**Task brief:**
The required output is the line containing "alpha-alumina, R3̄c, an" and every line after it, transcribed exactly through the end of the data below.

━━━━━ Available records ━━━━━

compound, space group, theory, remark, result, experiment
B₄Os₃Pa₂Ru₃, P6/mmm, r²SCAN, -, E_f -0.5 eV/atom, -
alpha-alumina, R3̄c, an optimally tuned hybrid, -, theoretical band gap 9.8 eV, "band gap 8.8 eV (α, 300 K)"
calcite-type iron borate, -, a study of an altermagnet's splitting in HSE06 (with r²SCAN+U's k-mesh correction), -, mean AM spin splitting at the HSE06 level 0.068 eV, -
Cl₃NaV, Pnma, r²SCAN+U, -, E_f -1.8 eV/atom, -
Li₂MnF₆ (lithium hexafluoromanganate(IV)), P6₂22, r²SCAN, the magnetic order is undecided, site magnetic moment (max.) 2.42 Bohr magnetons; magnetization 0.16 T, -
F₄Rb₂RuS, P4/mmm, r²SCAN+rVV10, -, E_f -2.1 eV/atom, -
BaRh₂Sb₂, P4/nmm, r²SCAN+rVV10, -, magnetic moment per atom 0.1 μ_B/atom, -
O₅Ra₃Si, I4/mcm, r²SCAN, -, density 8.01 g/cm^3; decomposition energy ΔEd (compound minus competing phases) -3 meV per atom; cohesion energy 5.61 eV/atom, -
Ir₂LaSi₆U, P4mm, GGA-PBE, -, site magnetic moment (max.) 2.10 Bohr magnetons; magnetization 0.16 T; unsigned degree of spin polarisation at EF 55 %; energy by which FM order is favored over the best competing order 3 meV per magnetic atom, -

━━━━━

**Result of this exercise:**
alpha-alumina, R3̄c, an optimally tuned hybrid, -, theoretical band gap 9.8 eV, "band gap 8.8 eV (α, 300 K)"
calcite-type iron borate, -, a study of an altermagnet's splitting in HSE06 (with r²SCAN+U's k-mesh correction), -, mean AM spin splitting at the HSE06 level 0.068 eV, -
Cl₃NaV, Pnma, r²SCAN+U, -, E_f -1.8 eV/atom, -
Li₂MnF₆ (lithium hexafluoromanganate(IV)), P6₂22, r²SCAN, the magnetic order is undecided, site magnetic moment (max.) 2.42 Bohr magnetons; magnetization 0.16 T, -
F₄Rb₂RuS, P4/mmm, r²SCAN+rVV10, -, E_f -2.1 eV/atom, -
BaRh₂Sb₂, P4/nmm, r²SCAN+rVV10, -, magnetic moment per atom 0.1 μ_B/atom, -
O₅Ra₃Si, I4/mcm, r²SCAN, -, density 8.01 g/cm^3; decomposition energy ΔEd (compound minus competing phases) -3 meV per atom; cohesion energy 5.61 eV/atom, -
Ir₂LaSi₆U, P4mm, GGA-PBE, -, site magnetic moment (max.) 2.10 Bohr magnetons; magnetization 0.16 T; unsigned degree of spin polarisation at EF 55 %; energy by which FM order is favored over the best competing order 3 meV per magnetic atom, -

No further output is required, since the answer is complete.